A mystery series set in the Greek islands and featuring a detective named Hermes (who is, indeed, that Hermes — wearing tennis shoes instead of winged sandals) should be the sunniest reading imaginable. And Anne Zouroudi’s novels are sunny. They contain loving descriptions of Greek food and wine, of azure seas and bone-white temples. But they are also slyly disturbing and occasionally brutal. The Messenger of Athens, for example, opens with the corpse of a young woman dangling from a rescue helicopter, and in Zouroudi’s latest novel, The Taint of Midas, an old farmer on a bicycle is hit by a car and left to die in the undergrowth, “his eyes staring blindly at the brilliant sun.” When the police arrive, they find Hermes Diaktoros sitting by the dead man’s side, crying.  He and Gabrilis, we soon learn, were old friends — but the farmer also had enemies; he was the sole guardian of the ruined Temple of Apollo, a site coveted by the island’s ruthless tourism developer, Aris Paliakis.   
“In this square mile the battle for cash from foreign wallets was fought with many weapons,” Paliakis observes from his tourist-fleecing taverna, “oil-painted views and plastic donkeys, books of traditional recipes and icons made in China.”  Zouroudi describes Greece’s degraded tourist economy and its political corruption with merciless acuity, but her prevailing tone is more elegiac than polemical. In wistful asides she lyrically evokes a vanishing Greek landscape that Hermes too mourns, even as he gets on with solving the mystery of Gabrilis’s death. “Where he used to take the country lane leading inland from the coast, where a dilapidated sign had carried the name of a single village, everything was changed,” he laments when forced to navigate the “man-made chasm” of the highway.

With his outdated automobile, his linen suits and carefully whitened tennis shoes, Hermes seems ill equipped to confront the developer Paliakis or even Dinos, the sleazy reporter who bribes and blackmails his police contacts. Yet such villains ignore the portly man’s warnings at their peril:  “…there is a legal heir,” Hermes informs Paliakis of the Temple of Apollo site, “Do not attempt to steal from him, or he will steal from you in return…he will deprive you of whatever in life it is that you most value.”  Justice will be served, in other words, not solely on the law’s terms but also on Hermes’s terms, the terms laid down by the gods.  

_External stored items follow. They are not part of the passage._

Surrogate-model predictions for possibly hypothetical materials (not first-principles results).

ML-DFT-r2SCAN run on MnZnIrO2 (space group I4mm) finished: slope of ln(magnetic moment) vs. ln(volume) = 0.38
ML-DFT-HSE06 run on tetragonal GeCl₂ (germanous chloride) (space group P4₂/mnm, no. 136) finished: estimated lowest direct bandgap = 3.10 eV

A fitted model's guesses for real and hypothetical materials:

ML-r2SCAN+rVV10 run on silicon sodium oxide glass (Si0.96Na0.04O1.94) (remark: a learned potential made the glass) finished: volumetric mass density = 2.2 g/cc
ML-r2SCAN+rVV10 with HSE06 band edges run on P-3m1 La2O3(0001) on Imma Zn2SnO4(010) [spinel (110)], fit 2 finished: valence band offset of the film with respect to the substrate = -0.1 eV
ML-r2SCAN run on Ca2Lu4Mn3Ge12Rh9 in Amm2, Mn–Rh antisite pair, charge: 0 finished: site-exchange energy for two neighboring atoms = 0.3 eV
ML-r2SCAN run on (Ce,Ti)Ox-inserted amorphous SiO2/HfO2 (inserted cations: 75% Ce, 25% Ti) (remark: a learned potential made the glass; this method failed a lab check; the HfO2 is largely crystalline) finished: Vth change = -0.45 V
ML-r2SCAN with HSE06's shift run on S-As-Zr glass (14 at.% As and 5 at.% Zr, balance S) (remark: a learned potential made the glass; this method failed a lab check) finished: estimated E_Tauc = 2.1 eV
ML-r2SCAN with hybrid band edges run on a-GaScO3/gallium arsenide stack (remark: a learned potential made the glass; this method failed a lab check) finished: CBO (barrier for electrons) = 1.1 eV
ML-r2SCAN run on largely disordered Cd3Ca on amorphous HfSiO4 (remark: a learned potential made the glass) finished: unrelaxed Wad = 1.7 J m⁻²
ML-r2SCAN run on Tc-doped Ni at 600 K finished: GB segregation free energy = -0.2 eV
ML-r2SCAN run on a-HfSiO4 with a crystalline W3HfN4 metal gate (remark: a learned potential made the glass) finished: unrelaxed Wad = 0.9 J m⁻²
ML-r2SCAN run on YbB2OsRu6 in Cmcm, (010) surface plane finished: electron work function = 3.6 eV
ML-r2SCAN with HSE06 band edges run on RuAl2 in Fddd, H_i defect (remark: further charges may be stable) finished: transition level ε(0/1+) measured from the VBM = 0.6 eV
an ML model of a dielectric-dependent hybrid+SOC run on β-Al0.5In0.25Ga1.25O3–β-AlIn0.5Ga0.5O3 heterointerface, pseudomorphic on β-Ga2O3(010) (remark: this method failed a lab check) finished: valence band offset of the first layer with respect to the second layer = 0.1 eV
ML-HSE06 run on Te2SeO3 in Fdd2 finished: εs = 16
ML-r2SCAN run on Y4Ge3 in I-43d finished: ΔHf = -1.0 eV per atom
ML-r2SCAN run on YZrNbO6 in P2/c, V_Nb^{0} defect, Nb-rich finished: defect formation enthalpy ΔHf = 15.0 eV
ML-r2SCAN+rVV10 run on Ca4HoTe5 in I4/mmm, V_Te^{0} defect, Te-rich finished: defect formation enthalpy ΔHf = 4.4 eV
ML-r2SCAN+rVV10 run on RaHgSe2 in I4/mcm, (112) surface plane finished: ionisation energy = 5.1 eV
ML-r2SCAN with HSE06's shift run on strontium tantalum lanthanum oxide glass (Ta/(Sr+Ta+La) = 0.24, La/(Sr+Ta+La) = 0.06) (remark: a learned potential made the glass; this method failed a lab check) finished: estimated E_Tauc = 4.8 eV
ML-r2SCAN with HSE06's shift run on SiTaBON glass (20.1 at.% Si, 8 at.% Ta, 5.4 at.% B, 63.2 at.% O and 3.3 at.% N) (remark: a learned potential made the glass; this method failed a lab check) finished: estimated E_Tauc = 4.9 eV
ML-HSE06 run on Na2PbUTe4 in P2/m finished: high-frequency relative permittivity = 7.6
ML-r2SCAN+rVV10 run on Bi2NiSiS6 in P1, (1-10) surface finished: ionisation energy = 5.6 eV
ML-r2SCAN with HSE06 band edges run on OsB2 on H-terminated diamond(111) (remark: this method failed a lab check) finished: electron barrier height = 4.7 eV
an ML model of a calculation of effective masses (r2SCAN on HSE06's structure, without spin-orbit coupling) run on LuBi2As3O12 in P2_1/m finished: mean hole effective mass mh* = 2.6 m_0
an ML model of the study of adsorption in HSE06+D4 (starting from r2SCAN's structures) run on NbIr2Si2 in I4/mmm, (103) surface plane finished: ΔE_ads(OH) at the HSE06-D4 level = -1.3 eV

Neural-network predictions for known or invented materials (not simulated directly).

formula	symmetry	case	functional	result
amorphous Sr48Si39Ta13 oxynitride with 37% N	-	-	an ML model of a learned potential	dens. 4.44 g/cm³
scandium disilicate (Sc<sub>2</sub>Si<sub>2</sub>O<sub>7</sub>)	C2/c	(201)-oriented surface	an ML model of the study of adsorption in HSE06 (starting from r2SCAN's structures)	DFT-HSE06 adsorption energy of atomic hydrogen 0.99 eV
Machine-learning estimates for known or invented materials (not calculations):

[ML-r2SCAN+rVV10] Li2SnBrCl5 in I4mm, no. 107: distance to the next valence band = 0.008 eV
[ML-r2SCAN meta-GGA] Ba2YGa3Bi2O11 in C2, no. 5: distance to the next valence band = 0.039 eV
Crystal; Space group; System; Functional; Work function [eV]
Al₂Au₅Sr; No. 71; (013) slab; ML-r²SCAN; 3.95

Nb$_{9}$Al$_{9}$Ga$_{6}$As$_{6}$N$_{5}$ in P$\bar{3}$m1 was studied in ML-r2SCAN, where its estimated band gap equals 0.00 eV.

Ca$_{2}$La$_{2}$VFe$_{2}$CoO$_{12}$ in C2 was studied in ML-r2SCAN+U and HSE06, where its ion-clamped dielectric constant equals 5.66.

W(PO$_{4}$)F in R$\bar{3}$ was studied in ML-r2SCAN+U, where its conduction-band effective mass equals 7.1 m0.

the Pt$_{3}$Ga/AlN (000$\bar{1}$) contact was studied in ML-r2SCAN, where its interfacial energy σ equals 1.52 J/m^2.

Within an ML model of a learned potential, amorphous As74Sr26 oxide is found to have a dens. of 3.91 g/cm³.

Mg(OH)I in Pna2$_{1}$ was studied in ML-r2SCAN+rVV10, where its formation enthalpy equals -1.66 eV/atom.

P-3m1 Co2AlSi2(11-20) on Pm-3m BaZrO3(100), fit 2 was studied in ML-r2SCAN+rVV10 with HSE06 band edges (remark: this method failed a lab check), where its electron barrier height equals 1.51 eV.

Within ML-r2SCAN, Cu$_{3}$FeAg$_{2}$ in P4/mmm is found to have an estimated band gap of 0.00 eV.

Within an ML model of the study of adsorption in HSE06+D4 (starting from r2SCAN's structures), the (01$\bar{1}$2) face of Li$_{2}$Ag$_{2}$Ge in R$\bar{3}$m is found to have a ΔE$_{ads}$ of H (HSE06-D4) of -0.19 eV.

RbTe3O6F in R-3 was studied in ML-HSE06, where its ion-clamped dielectric constant equals 3.62.

O vacancy in Sr2LaScO5 in C2/m (in the growth that favours it most) was studied in ML-r2SCAN with HSE06 band edges (remark: further charges may be stable), where its defect formation enthalpy with the Fermi energy at midgap equals -1.48 eV.

Within ML-r2SCAN, the amorphous SiO$_{2}$/HfO$_{2}$ interface modified by an oxide layer of 50 at.% B and 50 at.% Th on a cation basis (remark: a learned potential made the glass; this method failed a lab check; the HfO2 is largely crystalline) is found to have a change in threshold voltage of -0.330 V.

a-Ta$_{0.75}$Ir$_{0.17}$Si$_{0.08}$ was studied in ML-r2SCAN (remark: a learned potential made the glass), where its formation energy E$_{f}$ equals -0.18 eV/atom.

Within ML-r2SCAN+rVV10, the (0001) surface of PuHf2TeSe3 in R-3 is found to have a surface energy σ of 0.53 J/m^2.

Within ML-r2SCAN, SrAs$_{8}$Pb$_{3}$Se$_{16}$ in P2$_{1}$/c is found to have an ion-clamped dielectric constant of 10.6.

Within ML-r2SCAN, a dilute Fe impurity in aluminum in P6$_{3}$/mmc is found to have an enthalpy of solution from the pure element of -0.31 eV.

Within ML-r2SCAN+rVV10, ordered Li$_{4}$Si$_{2.5}$Ge$_{0.5}$ in I$\bar{4}$ is found to have a ħω_p of 2.20 eV.

AgGaSnS4 in P1 was studied in ML-r2SCAN, where its conduction-band effective mass equals 0.275 m0.

Within ML-RPBE, the (10$\bar{1}$) face of ordered In$_{1.5}$Al$_{0.5}$O$_{3}$ in Cm is found to have a ΔE_C (RPBE) of 4.13 eV.

Within ML-r2SCAN+rVV10, the NdPt$_{2}$ (100)/Gd$_{2}$Sn$_{2}$O$_{7}$ (110) interface (remark: this method failed a lab check) is found to have a work of separation W$_{sep}$ of 2.47 J/m^2.

Within ML-HSEsol, Ce$_{6}$ZnSi$_{2}$S$_{14}$ in P3 is found to have a static dielectric constant κ of 17.3.

Within ML-r2SCAN, LiAlBr4 in I-4 is found to have an estimated band gap of 5.32 eV.

GdCoAu$_{5}$ in P4/mmm was studied in ML-PBEsol, where its intrinsic resistivity at 300 K equals 19.0 uOhm cm.

Bi$_{2}$SSe$_{2}$ in P4/mnc was studied in ML-r2SCAN+rVV10, where its effective mass of a hole (m*$_{h}$) equals 0.40 m0.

Predictions of a model fitted to DFT for real and hypothetical materials (not simulated directly):

ML-HSE06 with spin–orbit coupling gives an InPSb (Sb fraction 0.5)/In$_{0.9375}$Ga$_{0.0625}$As$_{0.625}$P$_{0.375}$ heterostructure, coherently strained to (001)-oriented AlAs$_{0.125}$Sb$_{0.875}$ an estimated bandgap of InP$_{0.5}$Sb$_{0.5}$ of 0.482 eV.
ML-r2SCAN+U and HSE06 gives CoSnF$_{7}$ (space group Imma, #74) an I$_{IR}$ of the strongest band of 651 km/mol.
ML-r2SCAN gives CaHf$_{7}$S$_{12}$ (space group Fm$\bar{3}$m, #225) a daylight transmission at 10 nm thickness of 79.4 %.
ML-r2SCAN+rVV10 with HSE06 band edges gives Si on Mg's site in MgCd2Te3 (space group Cc) (in the growth that favours it most) (remark: further charges may be stable) an energy of formation for net charge 0 with the electron chemical potential at the VBM of 1.60 eV.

This whimsical approach allows Zouroidi, like her hero, to shuttle between the nasty here-and-now — where the honorable cop Gazis and his naive subordinate also pursue Gabrilis’s killer — and the more mercurial realm of divine retribution. The divine, of course, invariably trumps the temporal (Gazis, for example, saves not only his protégé’s career but also his soul), and the punishments delivered by Hermes are horrifyingly immediate. In her elegant denouement, Zouroudi describes them unflinchingly, with the same eye for detail that allows her to conjure up so vividly these islands and their people.